Staff costs transferred to capitalized development costs in Q2 amounted to DKK 2.1 million, compared to DKK 6 million in Q2 last year, and to DKK 7.1 million for the first half, compared to DKK 13 million in the first half of 2022. The result for the period in the first half of 2023 amounted to a negative DKK 34.7 million, compared to a negative DKK 18 million in the first half of 2022. Net cash flows from operating activities in Q2 amounted to a negative DKK 23.1 million, compared to a positive DKK 2.5 million last year. For the first half of 2023, net cash flows from operating activities amounted to a positive DKK 0.2 million, compared to a positive DKK 2.2 million last year.
Net cash used in investing activities in Q2 amounted to DKK 2.6 million, compared to DKK 8.7 million in Q2 of 2022. For the half year, net cash used in investing activities amounted to DKK 8.6 million, compared to DKK 19.5 million last year. Free cash flows in the first half of 2023 amounted to a negative DKK 8.5 million, compared to a negative DKK 17.3 million in the first half of 2022. Cash and cash equivalents at the end of Q2 2023 amounted to DKK 56 million, compared to DKK 37.5 million at the end of Q2 2022. Our annual guidance for 2023 remains unchanged. We expect revenues in the range of DKK 180-200 million, corresponding to a growth of 20% in the middle of the guided range.

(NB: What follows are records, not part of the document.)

First-principles data

Task: estimate the PBEsol+DMFT result for IrRh2 (I4_1/amd).
Answer: largest lasting magnetic moment of any d shell in the paramagnetic regime 0.106 μB, largest instantaneous d-shell magnetic moment 1.304 μB and mass enhancement factor 1.129

Q: What does PBEsol+DMFT give for Ge substituting for Al (next to 6 Al, 1 Co, 1 Cu and 4 W) in W4CoCuAl10 (Pmmm) (10% Ge)?
A: The largest lasting magnetic moment of any d shell in the paramagnetic regime is 0.985 μB and the largest instantaneous d-shell magnetic moment is 1.576 μB.

Task: estimate the PBEsol+DMFT result for Ge(Al) in WCrFeAl (F-43m) (sublattice concentration 1/8).
Answer: largest lasting magnetic moment of any d shell in the paramagnetic regime 0.623 μB and largest instantaneous d-shell magnetic moment 1.950 μB

Task: estimate the PBEsol+DMFT result for Li(Zn) in ordered Zr0.5Ti0.5Zn2 (F-43m) (sublattice concentration 1/16).
Answer: largest lasting magnetic moment of any d shell in the paramagnetic regime 1.234 μB and largest instantaneous d-shell magnetic moment 2.012 μB

Task: estimate the PBEsol+DMFT result for Vac(Al)× in V4AuAlC2 (P-6m2) (calculated in a cell of 32 atoms).
Answer: largest lasting magnetic moment of any d shell in the paramagnetic regime 0.170 μB and largest instantaneous d-shell magnetic moment 1.809 μB

Task: estimate the PBEsol+DMFT result for Ta3W2Mo (Cmmm).
Answer: largest lasting magnetic moment of any d shell in the paramagnetic regime 0.087 μB, largest instantaneous d-shell magnetic moment 1.726 μB and mass enhancement factor 1.022

Q: What does PBEsol+DMFT give for N(O) (site 1 of 8) in Ti2TaNbO8 (Cm) (sublattice concentration 1/32)?
A: The largest lasting magnetic moment of any d shell in the paramagnetic regime is 0.434 μB and the largest instantaneous d-shell magnetic moment is 1.421 μB.

Q: What does PBEsol+DMFT give for the (110) surface of Fe2AlSi (P4/mmm) (11.8 Å film)?
A: The largest lasting magnetic moment of any d shell in the paramagnetic regime is 1.048 μB, the largest instantaneous d-shell magnetic moment is 1.923 μB and the mass enhancement factor is 1.944.

Task: estimate the PBEsol+DMFT result for Zr2NbSi2 (P4/mbm).
Answer: largest lasting magnetic moment of any d shell in the paramagnetic regime 0.081 μB and largest instantaneous d-shell magnetic moment 1.744 μB

Q: What does PBEsol+DMFT give for a vanadium-on-Zr substitution (next to 6 S) in Zr3S4Se2 (P-3m1) (with 16.7% vanadium)?
A: The largest lasting magnetic moment of any d shell in the paramagnetic regime is 1.459 μB and the largest instantaneous d-shell magnetic moment is 2.153 μB.

Task: estimate the PBEsol+DMFT result for V(Mn)× (site 1 of 2) in Rb2Mn3S4 (C2/m) (calculated in a cell of 36 atoms) (remark: not the ground state).
Answer: largest lasting magnetic moment of any d shell in the paramagnetic regime 4.679 μB and largest instantaneous d-shell magnetic moment 4.715 μB

Task: estimate the PBEsol+DMFT result for the (100) surface of FeRh2Pt (I-4m2) (3.8 Å film).
Answer: largest lasting magnetic moment of any d shell in the paramagnetic regime 2.915 μB and largest instantaneous d-shell magnetic moment 3.058 μB

Task: estimate the PBEsol+DMFT result for a neutral Sr interstitial in SrNi2Ge (P63/mmc) (32-atom cell).
Answer: largest lasting magnetic moment of any d shell in the paramagnetic regime 0.066 μB and largest instantaneous d-shell magnetic moment 0.953 μB

Task: estimate the PBEsol+DMFT result for C(O) in SrRu2O6 (P-31m) (with 16.7% carbon).
Answer: largest lasting magnetic moment of any d shell in the paramagnetic regime 0.516 μB and largest instantaneous d-shell magnetic moment 1.721 μB

Q: What does PBEsol+DMFT give for Zn(Co) in full-Heusler MnCo2Si (sublattice concentration 1/16)?
A: The largest lasting magnetic moment of any d shell in the paramagnetic regime is 3.284 μB and the largest instantaneous d-shell magnetic moment is 3.487 μB.

Task: estimate the PBEsol+DMFT result for TaMoRh3Co3 (P-6m2).
Answer: largest lasting magnetic moment of any d shell in the paramagnetic regime 0.394 μB and largest instantaneous d-shell magnetic moment 1.800 μB

Task: estimate the PBEsol+DMFT result for ZrFe6P4 (P-6m2).
Answer: largest lasting magnetic moment of any d shell in the paramagnetic regime 0.265 μB and largest instantaneous d-shell magnetic moment 1.694 μB

Task: estimate the PBEsol+DMFT result for a vanadium-on-Cu substitution (site 1 of 3) in Cu2C3S3 (P-1) (sublattice concentration 1/8).
Answer: largest lasting magnetic moment of any d shell in the paramagnetic regime 2.690 μB and largest instantaneous d-shell magnetic moment 2.921 μB

Task: estimate the PBEsol+DMFT result for Ge(Al) in CoAl2S4 (I4_1/amd) (sublattice concentration 1/8) (remark: not the ground state).
Answer: largest lasting magnetic moment of any d shell in the paramagnetic regime 2.794 μB and largest instantaneous d-shell magnetic moment 2.841 μB

Q: What does PBEsol+DMFT give for Zr(Ta) (site 1 of 2) in Ta3V2CN4 (P-6m2) (sublattice concentration 1/12)?
A: The largest lasting magnetic moment of any d shell in the paramagnetic regime is 0.237 μB and the largest instantaneous d-shell magnetic moment is 1.732 μB.

Q: What does PBEsol+DMFT give for Na substituting for Co in CoPt3 (Pm-3m) (1 in 8)?
A: The largest lasting magnetic moment of any d shell in the paramagnetic regime is 1.730 μB and the largest instantaneous d-shell magnetic moment is 1.946 μB.

Q: What does PBEsol+DMFT give for Hf(V) in Cu3Au-type VPt3 (sublattice concentration 1/8)?
A: The largest lasting magnetic moment of any d shell in the paramagnetic regime is 1.442 μB and the largest instantaneous d-shell magnetic moment is 2.249 μB.

Q: What does PBEsol+DMFT give for the (10-10) surface of Ti5Ru (P63/mmc) (4.7 Å film)?
A: The largest lasting magnetic moment of any d shell in the paramagnetic regime is 0.312 μB, the largest instantaneous d-shell magnetic moment is 1.668 μB and the mass enhancement factor is 1.217.

Q: What does PBEsol+DMFT give for L12 Ni3Fe (Pm-3m)?
A: The largest lasting magnetic moment of any d shell in the paramagnetic regime is 2.526 μB and the largest instantaneous d-shell magnetic moment is 2.748 μB.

Q: What does SOGGA give for the (001) face of ZrCoGe (Pnma) (14.3 Å thick)?
A: The density of states N(E) averaged over approximately EF ± 0.2 eV is 0.889 states/eV per atom.

Task: estimate the DFT (LDA) result for Se substituting for Sb in U2SbN2 (P-3m1) (1 in 6) (remark: doubtful: it includes the strain energy of another functional's geometry).
Answer: substitutional energy -1.6 eV

Task: estimate the DFT-PBEsol result for Ag₂Cu₄Al (R3m).
Answer: density of states N(E) averaged over approximately EF ± 0.4 eV 0.301 states/eV per atom

Task: estimate the DFT (LDA) result for the (101) face of Ta₅W₄Pt (P4/mmm) (12.7 Å thick) (remark: doubtful: it includes the strain energy of another functional's geometry).
Answer: surface energy 3.8 J/m²

Task: estimate the vdW-DF2 result for substitutional rhenium on the strontium site in Sr₂SnO₄ (P4₂/ncm) (1/8 substitution).
Answer: calculated E_gap (HOMO-LUMO) 0.065 eV

Task: estimate the WC result for a neutral vacant hafnium site (13-fold site) in Co₂Hf₃Si₄ (C2/m) (27-atom host supercell, chemical potentials taken from the elemental phases) (remark: doubtful: it includes the strain energy of another functional's geometry).
Answer: formation energy 3.2 eV

Q: What does DFT-PBEsol give for the (100) face of Fe₄Pt₃Pd₂ (C2/m) (8.0 Å thick)?
A: The surface energy is 2.3 J/m².

Task: estimate the DFT-PBEsol result for the (112̄0) face of MgYAlGe₂ (P3m1) (6.4 Å thick).
Answer: density of states N(E) averaged over approximately EF ± 0.2 eV 0.391 states/eV per atom

Q: What does HSE12 give for a sheet of AuCoF6 (P-1) (1 layer)?
A: The E_vac − E_CBM is 6.9 eV.

Task: estimate the DFT-r2SCAN result for the (101̄0) face of LuCuAl (P6̄2m) (6.0 Å thick).
Answer: surface energy 1.8 J/m²

Task: estimate the DFT (LDA) result for substitutional lanthanum on the barium site in BaCrS₂ (P4/nmm) (1/8 substitution) (remark: doubtful).
Answer: net spin magnetisation per cell 0.166 μ_B and maximum site-projected spin moment 3.399 μ_B

Q: What does r2SCAN+D3(BJ) give for substitutional phosphorus on the tellurium site (site 3 of 3) in Hf₂TiSe₃Te₃ (P3m1) (1/12 substitution)?
A: The density of states N(E) averaged over approximately EF ± 0.4 eV is 0.195 states/eV per atom.

Task: estimate the r2SCAN+rVV10 result for Sc₄FeRh₃ (I4/mmm).
Answer: density of states N(E) averaged over approximately EF ± 0.4 eV 0.393 states/eV per atom

Q: What does rev-vdW-DF2 give for the (100) face of Ni₃Ge (I4/mmm) (7.2 Å thick)?
A: The density of states N(E) averaged over approximately EF ± 0.2 eV is 1.117 states/eV per atom.

Task: estimate the PET-OMat-S (machine-learned potential) result for Pd2Au3In8 (Cmmm).
Answer: shear modulus (VRH average) 17.23 GPa, Hill Young's modulus EH 47.68 GPa, VRH Poisson's ratio 0.384, isotropic aggregate VP 3.067 km/s, vt (polycrystal) 1.333 km/s and Debye temperature from elastic constants 158.3 K

Task: estimate the DFT-r2SCAN result for Ge substituting for Al (next to 1 As and 3 P) in Al4PAsSb2 (R3m) (1 in 16).
Answer: length of lattice vector a 4.177 Å, unit-cell parameter c 40.65 Å, doped-site bond distance d_avg, averaged over the 4 nearest neighbours 2.558 Å and change in average atomic volume 0.555 %

Task: estimate the DFT-PBEsol result for the (010) face of ordered Hg₀.₆Zn₀.₄Se₀.₂Te₀.₈ (Imm2) (6.6 Å thick).
Answer: surface energy 0.3 J/m²

Task: estimate the DFT-r2SCAN result for Ir₂YO₆ (P3̄1m).
Answer: maximum site-projected spin moment 0.747 μ_B

Q: What does HISS+SOC give for the (100) face of LaPtInGa₂ (P4/nmm) (8.8 Å thick)?
A: The density of states N(E) averaged over approximately EF ± 0.2 eV is 0.421 states/eV per atom.

Task: estimate the r2SCAN+rVV10 result for Ti₂VPt (Ama2).
Answer: enthalpy of formation -0.6 eV per atom

Task: estimate the BEEF-vdW result for a neutral vacant iridium site in Y₂Ir₃Ga (P6₃/mmc) (36-atom host supercell, chemical potentials taken from the elemental phases) (remark: doubtful: it includes the strain energy of another functional's geometry).
Answer: formation energy 2.2 eV

Task: estimate the HSE12s result for neutral aluminum on the nickel site (site 2 of 4) in Ni₇Al₃ (C2/m) (30 atoms/cell).
Answer: density of states N(E) averaged over approximately EF ± 0.4 eV 0.346 states/eV per atom

Q: What does DFT-PBEsol give for ordered CaPbTe₁.₅S₀.₅ (I4/mmm)?
A: The enthalpy of formation is -1.0 eV per atom.

Task: estimate the DFT-PBEsol result for substitutional sulfur on the fluorine site in K₄H₃F (Pm3̄m) (1/4 substitution).
Answer: net spin magnetisation per cell 1 μ_B and maximum site-projected spin moment 0.266 μ_B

We expect gross margins for the year to be in the range of 68%-71%. And as a result of our increase in R&D investments, staff expenses, and other external costs are expected to be in the range of DKK 160 million-DKK 170 million. Staff costs transferred to capitalized development costs are expected to be in the range of DKK 20 million-DKK 25 million, and with performance in the middle of the guided ranges, EBITDA will be -DKK 10.5 million. With this, I'll return the presentation to you, Henrik.
Thank you, Heine. We are now ready to answer your questions. If you would like to ask a question, you can submit it now on the live webcast page, or you may dial one of the phone numbers on the screen, and an operator will transfer, transfer your call. Operator, do we have any calls in the queue?
Thank you. If you would like to ask a question on today's call, please submit a question using the Q&A box found on your screen. At this time, I would like to pass the call over to Henrik Jensen for any webcast questions. Please go ahead.
Thank you. We currently don't have any questions on the webcast call queue here. So do you have any call on the audio queue, please?
There are currently no questions lined up in the audio queue. As a reminder, if you would like to ask a question, you can submit one using the question box on your screen. There are still no audio questions, so I'll pass it back to Henrik for an update on any webcast questions.
Thank you. So we got one question here in the queue around the cash position and whether it will be sufficient to cover existing forecasts. And so I think that we can confidently say that it will. So we are very confident that current position and basically the business as is laid out for the rest of the year and also into next year we are doing pretty well. Seems to be the last question here, so we'll conclude today's earnings call, and thank you very much for attending today, and have a great day. Thank you.
This concludes today's conference call. Thank you all for your participation. You may now disconnect your lines.